Because the Court of Appeals for the D.C. Circuit declined to hear an expedited appeal from the denial of the preliminary injunction,3 the importation and sale of the sealskins are likely to occur before the case can be heard on the regular appeal docket. If the D.C. Circuit does not dismiss the appeal as moot, plaintiffs thus will gain, at most, a hollow legal victory even if they succeed in reversing the district court's ruling. The decision bodes ill for the MMPA, and may, if applied uncritically in conjunction with several recent Supreme Court decisions on standing, chill the prospects of maintaining environmental suits in federal court.
Background
The MMPA imposes a moratorium on the taking and importation of marine mammals and derivative products, but allows the Secretary of Commerce to waive the moratorium and permit importation of marine mammals under certain limitations.4 The Fouke Company applied for the permit in question in late 1976,5 following the National Marine Fisheries Service's waiver of the statutory moratorium on taking Cape fur seals.6 Plaintiffs, the Animal Welfare Institute and the Committee for Humane Legislation, claimed that the government should be enjoined from issuing the permit because it would allow importation of seals taken while they were nursing, seals that were less than eight months old at taking, and seals that were taken in an inhumane manner, all of which are prohibited by the MMPA.
The Standing Decision
Judge Robinson found it unnecessary to reach the merits of the case, however, and dismissed the suit after finding that the plaintiffs had not suffered injury in fact sufficient to satisfy the first half of the threshold standing test enunciated in the 1972 Supreme Court case of Sierra Club v. Morton.7 Although the court admitted that the plaintiffs satisfied the second half of the test (that their interest came within the zone of interests protected by the Act) and admitted that aesthetic and environmental concerns deserve legal protection, Judge Robinson nonetheless held that these plaintiffs, and by implication any other non-commercial plaintiffs, could not be injured by the government's granting the permit to import fur seals. Plaintiffs' interest in studying fur seals was insufficient, the court said, as was their interest in the maintenance of a safe and healthful environment for marine mammals. Curiously, the court concluded its argument by noting that standing could not be met in the absence of a special citizen-suit provision [7 ELR 10032] in the MMPA that would allow plaintiffs to function as "private attorneys general."

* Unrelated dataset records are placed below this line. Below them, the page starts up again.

DFT results

When LaScIr (Pnma) is calculated with r2SCAN, the plasma frequency is 2.80 eV, the rms Fermi velocity is 2.69 ×10⁵ m/s, the resistivity times mean free path is 18.6 ×10⁻¹⁶ Ω m², the lowest plasma frequency is 2.52 eV, the highest plasma frequency is 3.10 eV and the resistivity times mean free path along best axis is 15.4 ×10⁻¹⁶ Ω m².
When NiOZr3 (Cmcm, No. 63) is calculated with r2SCAN, the plasma frequency is 3.29 eV, the rms Fermi velocity is 3.28 ×10⁵ m/s, the resistivity times mean free path is 16.0 ×10⁻¹⁶ Ω m², the lowest plasma frequency is 2.81 eV, the highest plasma frequency is 3.90 eV and the resistivity times mean free path along best axis is 12.4 ×10⁻¹⁶ Ω m².
When Pd4SnTe (Cmcm, No. 63) is calculated with r2SCAN, the plasma frequency is 3.42 eV, the rms Fermi velocity is 5.08 ×10⁵ m/s, the resistivity times mean free path is 22.9 ×10⁻¹⁶ Ω m², the lowest plasma frequency is 3.25 eV, the highest plasma frequency is 3.61 eV and the resistivity times mean free path along best axis is 21.9 ×10⁻¹⁶ Ω m².
We ran r2SCAN on TaNbMo (I4mm) and found that its plasma frequency is 6.85 eV, its rms Fermi velocity is 5.92 ×10⁵ m/s, its resistivity times mean free path is 6.86 ×10⁻¹⁶ Ω m², its lowest plasma frequency is 5.39 eV, its highest plasma frequency is 7.47 eV and its resistivity times mean free path along best axis is 5.77 ×10⁻¹⁶ Ω m².
We ran r2SCAN on La5RuSn2 (Pbam, No. 55) and found that its plasma frequency is 2.01 eV, its rms Fermi velocity is 2.37 ×10⁵ m/s, its resistivity times mean free path is 30.8 ×10⁻¹⁶ Ω m², its lowest plasma frequency is 1.84 eV, its highest plasma frequency is 2.23 eV and its resistivity times mean free path along best axis is 23.4 ×10⁻¹⁶ Ω m².
We ran r2SCAN on Al6AuCuY2 (P4mm, No. 99) and found that its plasma frequency is 4.16 eV, its rms Fermi velocity is 7.06 ×10⁵ m/s, its resistivity times mean free path is 21.7 ×10⁻¹⁶ Ω m², its lowest plasma frequency is 3.21 eV, its highest plasma frequency is 4.56 eV and its resistivity times mean free path along best axis is 18.9 ×10⁻¹⁶ Ω m².
We ran r2SCAN on Ca2MgAu3Al4 (P-4m2) and found that its plasma frequency is 5.70 eV, its rms Fermi velocity is 7.29 ×10⁵ m/s, its resistivity times mean free path is 11.5 ×10⁻¹⁶ Ω m², its lowest plasma frequency is 4.89 eV, its highest plasma frequency is 6.06 eV and its resistivity times mean free path along best axis is 10.0 ×10⁻¹⁶ Ω m².
When NiRh3Sr2 (R-3m, No. 166) is calculated with r2SCAN, the plasma frequency is 3.51 eV, the rms Fermi velocity is 3.25 ×10⁵ m/s, the resistivity times mean free path is 15.0 ×10⁻¹⁶ Ω m², the lowest plasma frequency is 2.56 eV, the highest plasma frequency is 3.90 eV and the resistivity times mean free path along best axis is 13.2 ×10⁻¹⁶ Ω m².
When N6Sc5Zr (C2/m, No. 12) is calculated with r2SCAN, the plasma frequency is 4.21 eV, the rms Fermi velocity is 7.79 ×10⁵ m/s, the resistivity times mean free path is 21.9 ×10⁻¹⁶ Ω m², the lowest plasma frequency is 4.12 eV, the highest plasma frequency is 4.37 eV and the resistivity times mean free path along best axis is 20.3 ×10⁻¹⁶ Ω m².
When La7Co2Ga2 (Cmmm) is calculated with r2SCAN, the plasma frequency is 2.69 eV, the rms Fermi velocity is 3.04 ×10⁵ m/s, the resistivity times mean free path is 22.4 ×10⁻¹⁶ Ω m², the lowest plasma frequency is 2.42 eV, the highest plasma frequency is 2.89 eV and the resistivity times mean free path along best axis is 19.9 ×10⁻¹⁶ Ω m².
When AlPd14Sn (P4/mmm, No. 123) is calculated with r2SCAN, the plasma frequency is 4.55 eV, the rms Fermi velocity is 3.52 ×10⁵ m/s, the resistivity times mean free path is 9.84 ×10⁻¹⁶ Ω m², the lowest plasma frequency is 4.26 eV, the highest plasma frequency is 4.69 eV and the resistivity times mean free path along best axis is 9.56 ×10⁻¹⁶ Ω m².
When CsCl-type LaTl (Pm-3m) is calculated with r2SCAN, the plasma frequency is 3.57 eV, the rms Fermi velocity is 4.59 ×10⁵ m/s and the resistivity times mean free path is 24.4 ×10⁻¹⁶ Ω m².
We ran r2SCAN on Co4GaGe3La2 (P-4m2, No. 115) and found that its plasma frequency is 1.87 eV, its rms Fermi velocity is 1.82 ×10⁵ m/s, its resistivity times mean free path is 28.4 ×10⁻¹⁶ Ω m², its lowest plasma frequency is 1.37 eV, its highest plasma frequency is 2.08 eV and its resistivity times mean free path along best axis is 24.1 ×10⁻¹⁶ Ω m².
When B2CDyRh2 (I4/mmm, No. 139) is calculated with r2SCAN, the plasma frequency is 4.67 eV, the rms Fermi velocity is 5.47 ×10⁵ m/s, the resistivity times mean free path is 13.6 ×10⁻¹⁶ Ω m², the lowest plasma frequency is 4.36 eV, the highest plasma frequency is 4.81 eV and the resistivity times mean free path along best axis is 12.9 ×10⁻¹⁶ Ω m².
We ran r2SCAN on AlNi6Sb (P4/mmm, No. 123) and found that its plasma frequency is 1.71 eV, its rms Fermi velocity is 1.35 ×10⁵ m/s, its resistivity times mean free path is 28.4 ×10⁻¹⁶ Ω m², its lowest plasma frequency is 1.21 eV, its highest plasma frequency is 1.92 eV and its resistivity times mean free path along best axis is 23.4 ×10⁻¹⁶ Ω m².
We ran r2SCAN on GaNTa3 (Cmcm, No. 63) and found that its plasma frequency is 3.83 eV, its rms Fermi velocity is 4.61 ×10⁵ m/s, its resistivity times mean free path is 17.5 ×10⁻¹⁶ Ω m², its lowest plasma frequency is 2.53 eV, its highest plasma frequency is 4.98 eV and its resistivity times mean free path along best axis is 11.4 ×10⁻¹⁶ Ω m².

Injury in Fact and Statutory Standing
This conclusion is especially important in view of the court's assertion that § 104 of the MMPA was inapplicable to the action. Section 104, which authorizes permit issuance, specifically provides, in § 104(d)(6), for judicial review thereof:8
Any applicant for a permit, or any party opposed to such permit, may obtain judicial review of the terms and conditions of any permit issued by the Secretary under this section or of his refusal to issue such a permit. Such review … shall be pursuant to chapter 7 of Title 5 [the Administrative Procedure Act]….
On its face, § 104 seems directly applicable to the permit at issue in Animal Welfare Institute, since plaintiffs were certainly opposed to the permit. The legislative history of this subsection sheds no light on interpreting the provision, other than that the Senate, without comment, added the emphasized language, and the conference committee accepted the change without explanation.9 Apparently, the court felt it unnecessary to note that these same plaintiffs had challenged porpoise-taking permits in Committee for Humane Legislation v. Richardson,10 in which another federal judge from the same district had assumed without elaboration that standing was present. Even though the facts in Committee for Humane Legislation may be distinguishable in that the plaintiffs there could arguably have viewed the porpoises and thus suffered injury from the porpoise taking, Judge Robinson failed to even mention that case.
It may be, although it is not stated in the opinion, that Judge Robinson determined the Administrative Procedure Act (APA) controlled judicial review of the permit issuance, in which case he could properly rely on the Sierra Club v. Morton explication of the requirements for standing. Such a course is not clear-cut, however, The applicable APA section says:11
A person suffering legal wrong because of agency action, or adversely affected or aggrieved by agency action within the meaning of a relevant statute, is entitled to judicial review thereof.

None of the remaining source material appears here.